The rules are unpopular with business, and several lobbyists and other
observers said they are widely viewed as related to Dodd’s poor poll
numbers, which show the chairman of the Senate Banking Committee vulnerable,
partly because of reports that he refinanced two mortgages in 2003 at
favorable terms with Countrywide Financial.
“It gives all the signs of desperation,” said one Wall Street analyst who
follows politics, but who did not want to go on the record for fear of
angering the powerful chairman.
“A reasonable person can come to the conclusion that it’s all tied
together,” said the analyst, who predicted Dodd is probably worried about a
primary challenger in the general election. Connecticut Republicans still
have no candidate.
Cook Political Report Senate editor Jennifer Duffy said it’s perfectly
reasonable for Dodd to point to the new rules as evidence he’s listening to
those who think he’s cozied up too much to constituencies that fall under
the Banking panel’s jurisdiction.
“I think it is a good argument to take home, but I bet it isn’t playing as
well in Greenwich,” she said.
Connecticut’s suburbs are famous for being home to wealthy Wall Street
titans, and they have rewarded Dodd in the past. Between 2003 and 2008,
securities and investment firms donated $4.1 million to his campaign chest,
according to Opensecrets.org.
“The decisions of certain Wall Street executives to enrich themselves at the
expense of taxpayers have seriously undermined public confidence in economic
recovery efforts,” Dodd said in an e-mail in response to a request for
comment. “I wrote these tough new rules to help ensure that taxpayer dollars
do not subsidize lavish Wall Street bonuses.”
Dodd’s 2008 end-run for the White House also didn’t go over well with his
constituents in Connecticut.
In a Feb. 10 poll by Quinnipiac University, 51 percent of those surveyed
said they probably or definitely will not vote for Dodd in 2010, when he is
up for reelection. That was the first time more of those surveyed by
Quinnipiac disapproved than approved of Dodd’s performance. An editorial in
The Hartford Courant described the results as “bad enough to make a veteran
politician think hard about whether to call it a day.”

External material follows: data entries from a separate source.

Simulation summary

Calculations on Bi4HgS2I2 [C2/m] with HSE06 hybrid DFT yield a calculated band gap of 1.5 eV. With r2SCAN meta-GGA, we obtain for Li13Pb3 [R-3m] a formation energy of -0.3 eV/atom. With DFT (PBE), we obtain for BaPdSn [P2_13] a volume of 31 Å³/atom. Calculations on Ge2TeSe [R3m] with r2SCAN with independent particles and G0W0's gap, where absorption reaches 1 per μm (remark: by direct transitions alone, 0.54 eV above the indirect gap) yield a photon energy at which absorption reaches 1 per μm of 1.09 eV. With HSE06 hybrid DFT, we obtain for Li2BaSrBi2 [P-6m2] a calculated band gap of 1.0 eV. Calculations on MgGa2 [I4_1/amd] with r2SCAN, for the best-conducting or the mean polarisation yield an energy of the lowest plasmon for the best-conducting or the mean polarisation of 13.77 eV. With r2SCAN+rVV10, we obtain for BaPtBi [P2_13] a density of 9.44 g/cm³, an energy above competing phases of 67 meV/atom, a cohesive energy of 4.44 eV/atom and a states at Fermi level of 0.24 per eV per atom. Calculations on Tb2MgPd [Fm-3m] with r2SCAN meta-GGA yield a volume of 24 Å³/atom.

{"compound": "RuPdZn2", "space_group": "Fm-3m", "method": "HISS", "calculated band gap [eV]": 0.00}
{"compound": "FrLuSe2", "space_group": "R-3m", "method": "HISS", "calculated band gap [eV]": 2.97}
{"compound": "Ca2YCu3", "space_group": "P4/mmm", "method": "optB88-vdW", "calculated band gap [eV]": 0.00}
{"compound": "BaSr2In3Sn3H3", "space_group": "R3", "method": "HSE06 hybrid DFT", "calculated band gap [eV]": 0.84}
{"compound": "Ca2CoO3", "space_group": "P-3m1", "system": "in the Ca2MnO3 lattice", "method": "DFT (PBEsol)", "calculated band gap [eV]": 0.00}
{"compound": "Sr3Hg2Mg2P4", "space_group": "P-3m1", "method": "HSE06 hybrid DFT", "calculated band gap [eV]": 0.00}
{"compound": "wolframite-type MgMoO4", "space_group": "P2/c", "method": "HSE06 hybrid DFT", "calculated band gap [eV]": 3.95, "expt.": "MgMoO4 (C2/m): band gap 4.97 eV (single crystal, optical absorption edge)"}
{"compound": "zirconium trisulphide (ZrS3)", "space_group": "P21/m", "system": "uniaxial [100] strain of +2%", "method": "HSE06+D3", "calculated band gap [eV]": 1.94, "expt.": "unstrained ZrS3 (P21/m): band gap 1.91 eV"}
{"compound": "ordered Ge0.75Si0.25", "space_group": "Pmma", "system": "+3% biaxial (010) strain at constant perpendicular cell length", "method": "DFT (PBEsol)", "calculated band gap [eV]": 0.00}
{"compound": "Co2Ge2Si", "space_group": "P-3m1", "method": "HISS", "calculated band gap [eV]": 0.00}
{"compound": "HfNb2WO10", "space_group": "P4mm", "method": "PBEsol+U", "calculated band gap [eV]": 1.62}
{"compound": "Li2RaGeSe4", "space_group": "I-42m", "system": "under biaxial strain of -1.6% in the (001) plane", "method": "r2SCAN meta-GGA", "calculated band gap [eV]": 1.89}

Th5Ge3 (space group P63/mcm, no. 193) | DFT (r2SCAN) | G: 42 GPa | modulus of elasticity: 108 GPa
Cu2CoO4 (space group Fd-3m, no. 227) | r2SCAN+U | G: 66 GPa | modulus of elasticity: 177 GPa
Bi2ZnO4 (space group C2/m, no. 12) | r2SCAN+rVV10 | G: 33 GPa | modulus of elasticity: 85 GPa
Ta5Mo3 (space group P4/mmm, no. 123) | DFT (r2SCAN) | G: 61 GPa | modulus of elasticity: 168 GPa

Since then, Dodd appears to have gone out of his way to tweak Wall Street.
His executive pay limits have provoked a furious response from banks and
financial firms, who also were not pleased when he speculated, in a
Bloomberg interview on Friday, about the possible nationalization of some
banks. Bank shares fell quickly.
David Axelrod, a senior adviser to Obama, has said the administration would
talk to the chairman about the compensation limits.

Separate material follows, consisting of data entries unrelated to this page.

GLLB-SC run on germanium dioxide (GeO2) in #20 (remark: doubtful) finished: hole conductivity effective mass (directional harmonic mean) = 4.721 m₀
DFT results

When cubic AlSb(111)A on top of rhombohedral SnSb2Te4(0001), coincidence cell 2 is calculated with r2SCAN+rVV10, the work of separation is 0.489 J/m2, the shortest nearest-neighbour distance across the interface is 2.81 Å and the interfacial dipole energy is 0.0959 eV.
We ran r2SCAN+rVV10 with HSE06 band edges on Immm CsO(011) on P42/mnm SnO2(100) and found that its band offset VBM(CsO) − VBM(SnO2) is 2.95 eV and its band offset CBM(CsO) − CBM(SnO2) is 3.32 eV.
When trigonal SnSe2(0001) on top of cubic ZnSe(111)A is calculated with r2SCAN+rVV10, the work of separation is 0.429 J/m2, the shortest nearest-neighbour distance across the interface is 2.68 Å and the interfacial dipole energy is 0.182 eV.
We ran HSE06 on ditellurium pentoxide (space group P2_1) and found that its calculated band-gap energy is 3.2 eV.
We ran r2SCAN+rVV10 with HSE06 band edges on a GaTe/PtTe2 van der Waals heterostructure (remark: this method failed a lab check: barrier for holes) and found that its band offset VBM(PtTe2) − VBM(GaTe) is 1.15 eV.
We ran r2SCAN+rVV10 with HSE06 band edges on Fm-3m LaS(100) on I-42d CdSnP2(100) (remark: this method failed a lab check: a barrier's change between two metals on one substrate) and found that its Schottky barrier height for electrons is 0.761 eV and its Schottky barrier height for holes is 0.438 eV.
We ran r2SCAN+rVV10 on cubic CdS(110) on top of tetragonal HgCdTe2(100) [zincblende (110)] and found that its work of separation is 0.279 J/m2, its shortest nearest-neighbour distance across the interface is 2.54 Å and its interfacial dipole energy is 0.554 eV.
When an orthorhombic ZrTe5(021) contact on tetragonal BAsO4(100) is calculated with r2SCAN+rVV10 with HSE06 band edges (remark: this method failed a lab check: a barrier's change between two metals on one substrate), the Schottky barrier height for electrons is 1.52 eV and the Schottky barrier height for holes is 5.23 eV.
When cubic TiN(100) on top of monoclinic VS4(010) is calculated with r2SCAN+rVV10 (remark: this method failed a lab check: work of separation), the work of separation is 0.534 J/m2.
When I41/amd ZrSiO4(110) on R-3 ZnSnF6(11-20) is calculated with r2SCAN+rVV10 with HSE06 band edges, the band offset VBM(ZrSiO4) − VBM(ZnSnF6) is 1.57 eV and the band offset CBM(ZrSiO4) − CBM(ZnSnF6) is 1.73 eV.
When Im-3m Mo(111) on P63/mmc La(0001) is calculated with r2SCAN+rVV10, the work of separation is 2.98 J/m2, the shortest nearest-neighbour distance across the interface is 2.60 Å and the work function difference (Mo minus La) is 0.580 eV.
When the (110) surface of CoMn (space group Pm-3m) is calculated with r²SCAN, the surface energy σ is 2.4 J/m2.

Obama friendly to banks — so far
Talk of the possible nationalization of banks has obscured the fact that
President Obama’s administration has generally been a friend to bankers.
Despite tough talk on executive compensation, the Obama administration has
taken a number of steps to show it is not hostile to the banking and finance
industries.
“I think clearly the financial industry maintains enormous sway in the Obama
administration,” said Dean Baker of the left-leaning Center for Economic and
Policy Research.
So far, Obama’s team has offered public support for a privately held banking
system, even while not ruling out temporary takeovers of truly troubled
institutions. It announced Monday that it will provide more support for
banks that need help.
And even when Obama has been tough, he’s gone easy. The executive pay limits
announced by the administration may only have an impact on a handful of
banks and included carve-outs allowing corporate boards to circumvent them.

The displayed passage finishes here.